Don’t get me wrong, it is an incredible feeling to be wanted all the time by your child. Talk about an ego boost! However, it can also be incredibly draining and exhausting.
When you find yourself reading your child’s favorite book for the millionth time or sitting down for another rousing round of tea party, it’s time to teach your toddler independent play. Not only is this practice a sanity-saver for parents, but it also helps young kids build creativity and critical-thinking skills.
Here are some tips to teach and encourage toddler independent play.
1. Create reasonable distance
Just after my daughter’s first birthday, I saw a pattern emerge. If she caught me watching her play by herself, she would instantly jump up, demand to be held or ask for an extra snack or something. At first, I caved and catered to her every whim. That said, it didn’t take long for thoughts of despair to enter my mind: would I have to sit uncomfortably on the floor and feign interest in blocks forever?
Even though I had good intentions, my attention was actually a major distraction, causing her to lose focus on the task at hand. While I would never recommend completely ignoring your child, I discovered acting a little bit aloof went a long way in encouraging independent play.
Hanging out in the same room, I busied myself with other tasks and kept watch out of the corner of my eye. I didn’t let my gaze linger, and I avoided interrupting until it was clear she was coming to a natural break in the activity. If she demanded my attention, I’d acknowledge her by quickly saying, “yes, you’re playing so nicely with your dragon! Keep it up!”
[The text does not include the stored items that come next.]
ML-DFT-HSE06 predicts that the rhombohedral PtMgF6 (0001) surface (space group #148) (from the bulk band edges) has an ionization energy of 11.19 eV. ML-r2SCAN+rVV10 gives melt-quenched amorphous barium-tellurium-selenium (47 at.% Ba, 40 at.% Te and 13 at.% Se) (remark: a learned potential made the glass) a volumetric mass density of 5.23 g/cm³. ML-DFT-r2SCAN predicts that crystalline TaZrN2 on an a-HfO2 substrate (remark: a learned potential made the glass) has an unrelaxed W_sep of 1.23 J/m2. ML-DFT-r2SCAN gives hexagonal NiY2As2 (space group #194) a Drude plasma frequency of 2.07 eV.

formula  space group  system  method  remark  result
Rb2Cd3Ge2Se8  I-42m  -  ML-r²SCAN+rVV10  without LO-TO splitting  highest-frequency Γ mode without LO–TO splitting 291 cm-1
Ba3In2Sn4  C2/m  -  ML-DFT-r2SCAN  -  bulk modulus K 34.7 GPa
WTl<sub>2</sub>O<sub>4</sub>  P-62m  -  ML-DFT-r2SCAN  -  effective mass of a hole (m*<sub>h</sub>) 1.62 m_0
crystalline BaMoC2 on amorphous ZrO2  -  -  ML-DFT-r2SCAN  a learned potential made the glass; this method failed a lab check  effective metal work function 3.59 eV
C11H4O3S2  P21  -  ML-r²SCAN+rVV10  -  ΔE<sub>f</sub> -0.11 eV/atom
Zr<sub>x</sub>Hf<sub>1−x</sub>O<sub>2</sub> (x = 0.9) on a silicon substrate  -  -  ML-r²SCAN with hybrid band edges  a learned potential made the glass; this method failed a lab check  ΔE<sub>c</sub> (Zr<sub>0.9</sub>Hf<sub>0.1</sub>O<sub>2</sub> relative to Si) 1.11 eV
Na<sub>4</sub>As<sub>4</sub>O<sub>8</sub>N<sub>4</sub>H<sub>4</sub>·2H<sub>2</sub>O  C2/c  -  ML-DFT-r2SCAN  -  ΔE<sub>f</sub> -1.07 eV/atom
niobium monoxide contact to zinc selenide (001)  -  -  ML-DFT-r2SCAN  -  interfacial energy σ -0.83 J/m²
ZrNa<sub>2</sub>I<sub>6</sub>  P-31m  -  ML-r²SCAN+rVV10  -  average electron effective mass 3.1 m_0
Al<sub>3</sub>Os/hafnium silicate, with 4.5 O/nm² at the interface  -  -  ML-DFT-r2SCAN  a learned potential made the glass; this method failed a lab check  effective metal work function 4.06 eV
GaN<sub>6</sub>  C2  H<sub>i</sub> defect  an ML model of the study of a defect (r²SCAN, against HSE06's band edges)  further charges may be stable  energy of formation of the defect with the Fermi energy at the gap centre, in the growth limit that favours it 1.18 eV
AlCuSi  F-43m  -  ML-DFT-r2SCAN  -  shear elastic modulus 45.7 GPa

This was so effective that my husband and I even started playfully reminding each other to “don’t watch!” when our daughter became immersed in a toy or activity. Of course, if she really needs us, she has our full, undivided attention. However, if she’s fed, clean, safe, we just let her do her thing.
2. Strategically offer praise
When she comes to a stopping point after playing alone for a few minutes, I might stroll across the room while casually saying, “I like how you’re playing with your doll! That looks fun!”
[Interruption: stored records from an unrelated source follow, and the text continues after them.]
# Properties predicted by machine learning for materials that may not exist

[ML-r2SCAN+rVV10 with HSE06 band edges] GaAl2Sb3 (space group Cc), Fe on Ga's site (remark: further charges may be stable): (0/-1) charge transition level above the VBM = 0.45 eV
[ML-r2SCAN+rVV10 with HSE06 band edges] ordered CdTe₀.₅Se₀.₅ (space group I4̄2d, No. 122), substitutional lithium on the cadmium site (Li_Cd) (remark: further charges may be stable): (0/-1) charge transition level above the VBM = 0.06 eV
[ML-DD-RSH-CAM] La₂Ag₂O₂TeS (space group P4mm, No. 99), substitutional magnesium on the lanthanum site (Mg_La) (remark: further charges may be stable): (0/-1) charge transition level above the VBM = 0.01 eV
[ML-r2SCAN with HSE06 band edges] potassium magnesium tin oxide K₂MgSnO₄ (space group I4̄, No. 82), vacancy on the tin sublattice (V_Sn) (remark: further charges may be stable): (0/-1) charge transition level above the VBM = 2.70 eV
[ML-DD-RSH-CAM] Mg₂P₂O₇ (space group C2/m, No. 12), substitutional lithium on the magnesium site (Li_Mg) (remark: further charges may be stable): (0/-1) charge transition level above the VBM = 2.66 eV
[ML-r2SCAN+rVV10 with HSE06 band edges] CdInSbTe (space group R3m, No. 160), substitutional nickel on the indium site (Ni_In) (remark: further charges may be stable): (0/-1) charge transition level above the VBM = 0.27 eV
[ML-HSE06] barium sulfide BaS₃ (space group P4̄2₁m, No. 113), substitutional fluorine on the sulfur site (F_S) (remark: further charges may be stable): (0/-1) charge transition level above the VBM = 0.79 eV
[ML-r2SCAN with HSE06 band edges] Sr₆CaHf(BO₃)₆ (space group R3̄, No. 148), substitutional carbon on the oxygen site (C_O) (remark: further charges may be stable): (0/-1) charge transition level above the VBM = 3.09 eV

| formula | space group | case | method | remark | result |
|---|---|---|---|---|---|
| aluminium antimonide | P6<sub>3</sub>mc | substitutional Zn impurity at the Al site | ML-HSE06 hybrid DFT | further charges may be stable | transition level above valence band (+1/0) 0.01 eV |
| Sr<sub>2</sub>HfPd<sub>3</sub>Sb<sub>4</sub> (001) | P-4m2 | - | ML-r2SCAN meta-GGA | - | work function 3.55 eV |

Crystal; Symmetry; Case; Functional; Remark; Result
F-43m InAs(100) on Fm-3m HoAs(100); -; -; ML-r2SCAN+rVV10; this method failed a lab check; interface separation energy 1.00 J m-2
Sn₆TiHfO₁₆; #2; oxygen diffusion via vacancies, ion charge: -2, path: the easiest; ML-r2SCAN on a learned potential's paths; -; activation energy for migration 1.29 eV
AlₓGa₁₋ₓAs (x = 0.5)–AlAs heterointerface, strained to InP (001); -; -; ML-HSE06+SOC; this method failed a lab check; conduction-band offset (second layer minus the first layer) -0.11 eV
WTa₂Hf₁₃C₉N₇; #123; (110) face; ML-r2SCAN meta-GGA; -; E_vac − E_F 3.07 eV
Rh₂PtV₆NbTi₃; #38; -; ML-r2SCAN meta-GGA; -; modulus of rigidity 88 GPa
ScZrF7; Imm2; -; ML-HSE06 hybrid DFT; -; estimated E_g 7.95 eV
crystalline PtC on top of a-HfSiO₄; -; -; ML-r2SCAN meta-GGA; "a learned potential made the glass; this method failed a lab check"; effective work function 5.02 eV
CaBa₂; #87; -; ML-r2SCAN meta-GGA; -; unscreened plasma frequency ω_p from the r²SCAN functional 1.70 eV
Na(110) on Sr-ended SrZrO3(010) (orthorhombic perovskite structure); -; -; ML-r2SCAN+rVV10 with HSE06 band edges; -; n-type Schottky barrier 1.29 eV
TaSi₂N₄; #187; -; ML-r2SCAN meta-GGA; -; average linear thermal expansion coefficient at 300 K 5.5 ×10⁻⁶ K⁻¹
non-crystalline Ga₀.₄As₀.₃₅Se₀.₂₅; -; -; ML-r2SCAN+rVV10; a learned potential made the glass; density ρ 5.00 g/cm3
PaSr₂S₄; #55; zirconium dopant on a protactinium site (Zr_Pa), at the chemical potential limit most favorable to the defect; ML-r2SCAN with HSE06 band edges; further charges may be stable; defect formation energy at mid-gap 0.42 eV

I also offer praise when she has wrapped up an activity and we’re sitting down for a snack at the table. Over string cheese or goldfish, I tell her how much I liked how she was playing nicely in her tent or reading a book on the floor.
3. Let her choose
One way to empower toddler independent play is to let them choose. A choice not only provides a sense of ownership, but it also comes with a whole host of other benefits that prepare your little one for a lifetime of independence. I usually offer two play options, then step back to give her some space to explore her chosen activity.
4. Lead by example
I decided that if I worked on a task by myself in the same room as my daughter, she might be encouraged to emulate the same independent behaviors.
Our family room and kitchen share the same space, so while she’s occupied in her play area, I respond to emails, clean out the dishwasher, prepare her snack, or even run the vacuum. If she races over and tries to join me, I explain that Mommy is working on something by herself, and she can do something on her own too. I do this in small increments, so if she asks to join me several times over the course of a couple of hours, I’m typically only redirecting her once or twice.
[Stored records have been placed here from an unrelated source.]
formula; symmetry; theory; Poisson coefficient
monoclinic Sr7Cr2Si8S6; Cm, No. 8; ML-DFT (r2SCAN); 0.235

# ML estimates for known or invented materials (not simulated directly)

Within ML-r²SCAN, Zr6Ru7Al16 [Fm-3m] is found to have a charge-current spin polarization Pj of 2 %.
LaHf2Co [P4/mmm] was studied in ML-r²SCAN, where its charge-current spin polarization Pj equals 9 %.
Within ML-r²SCAN, Co5CuAu6O6 [No. 129] is found to have a charge-current spin polarization Pj of 26 %.
Within ML-r²SCAN, CuAlOIr [No. 129] is found to have a charge-current spin polarization Pj of 2 %.
Mn2InCu4AgS8 [No. 1] was studied in ML-r²SCAN, where its charge-current spin polarization Pj equals 98 %.
Hf3YIn3Fe5 [No. 156] was studied in ML-r²SCAN, where its charge-current spin polarization Pj equals 32 %.
La3Co11B4 [No. 191] was studied in ML-r²SCAN, where its charge-current spin polarization Pj equals 41 %.
Within ML-r²SCAN, Hf2AlCo10Pd6Pt2 [No. 12] is found to have a charge-current spin polarization Pj of 53 %.
CuAl4SnS8 [No. 216] was studied in ML-r²SCAN, where its charge-current spin polarization Pj equals -12 %.
RbMnCuTe5Se5 [No. 31] was studied in ML-r2SCAN+rVV10, where its charge-current spin polarization Pj equals 26 %.
Within ML-r²SCAN, Mg3TiIr4 [No. 123] is found to have a charge-current spin polarization Pj of 5 %.
Within ML-r2SCAN+rVV10, ordered VTe1.5Se0.5 [No. 187] is found to have a charge-current spin polarization Pj of -7 %.
Within ML-r²SCAN, TiAlFeCo7 [No. 1] is found to have a charge-current spin polarization Pj of 57 %.
Within ML-r²SCAN, HfMoCr4 [F-43m] is found to have a charge-current spin polarization Pj of -5 %.
Mn2IrNi2PtAl2 [P-4m2] was studied in ML-r²SCAN, where its charge-current spin polarization Pj equals 57 %.
AgScIr2O6 [No. 2] was studied in ML-r²SCAN, where its charge-current spin polarization Pj equals -34 %.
ML-r²SCAN gives a neutral Hf vacancy (V_Hf) in Ca11HfC24 (C2/m) (Hf-rich) a ΔEf of 5.09 eV.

# Surrogate-model predictions for real and hypothetical materials

[ML-r2SCAN] La3Au on amorphous HfSiO4 (remark: a learned potential made the glass; this method failed a lab check): metal gate effective work function = 3.69 eV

{"formula": "SeGe", "sg": "P63/mmc", "xc": "ML-DFT-r2SCAN", "transverse sound speed [km/s]": 2.07}
{"formula": "La3ZnAl2", "sg": "P4/mmm", "xc": "ML-DFT-r2SCAN", "universal anisotropy index": 1.57}
{"formula": "Ba6LaY3U2As12", "sg": "Fddd", "case": "for T = 300 K", "xc": "ML-r2SCAN+rVV10", "lattice thermal conductivity [W/(m K)]": 3.30}
{"formula": "SbAlO3(10-14) surface", "sg": "R-3", "xc": "ML-DFT-r2SCAN", "tensile surface stress averaged over directions [N/m]": 0.55}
Approximate values from a learned model for possibly hypothetical materials.

Crystal; Method; Contact potential across the interface [eV]
TiW(100) (Fd-3m) [bcc (100)] on Au(100) (Fm-3m), lattice match 3; ML-r2SCAN+rVV10; -1.34
W2C(010) (Pbcn) on NiS(11-20) (R3m); ML-r2SCAN+rVV10; -0.95
CrB(021) (Cmcm) on YSi2(10-10) (P6/mmm); ML-r2SCAN+rVV10; 0.51
Ta(110) (Im-3m) on LaZn5(0001) (P6/mmm); ML-r2SCAN+rVV10; 0.13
Ta2VSe2S4 (Cm) by ML-r²SCAN+rVV10 → cohesive energy per atom with spin-orbit coupling (SOC) 5.36 eV/atom
Hf3Ir2Zn (Cmmm) by ML-DFT (r2SCAN) → cohesive energy per atom with spin-orbit coupling (SOC) 6.15 eV/atom
Cr2NbRh (Fm-3m) by ML-DFT (r2SCAN) → cohesive energy per atom with spin-orbit coupling (SOC) 4.77 eV/atom
BaSn2S4 (I4/m) by ML-r²SCAN+rVV10 → cohesive energy per atom with spin-orbit coupling (SOC) 4.00 eV/atom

According to ML-r2SCAN, Ti<sub>2</sub>Ge<sub>3</sub>AsS<sub>3</sub> [P-4m2] has a crystal density of 5.02 g/cm³.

Machine-learning estimates for known or invented materials (not simulated directly)

Calculations on europium at the thallium position (Eu_{Tl}) in Tl4RaSe7 [#7] with ML-r²SCAN with HSE06 band edges (remark: further charges may be stable) yield a trap level E_t − E_v (+/0) of 0.77 eV.
Calculations on germanium at the indium position (Ge_{In}) in indium(III) oxide [#206] with ML-HSE06 (remark: further charges may be stable) yield a trap level E_t − E_v (+/0) of 2.60 eV.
Output of a DFT surrogate for known or invented materials (not simulated directly)

ML-r2SCAN predicts that Lu2AlTl3Hg2P3Br19 in C2/c has a magnetization M of 0.000 μ_B/atom.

We are very fortunate to have an abundance of toys in our house. However, studies show there really can be too much of a good thing in the toy department.
Play quality significantly decreases when toddlers become overwhelmed or overstimulated by a room full of toys. Instead of presenting every doll, truck and puzzle, keep a few out and regularly recycle the items between the playroom shelves and the storage closet. Not only will the toys seem brand new to her each time they are reintroduced, your little one will become more creative and improve their attention spans.
These are the tips and tricks that worked well for us. Now, at nineteen months old, she can play independently for 10-20 minutes at a time. Best of all, I can join her when I want to, not because I have to. What tactics worked to encourage toddler independent play in your household?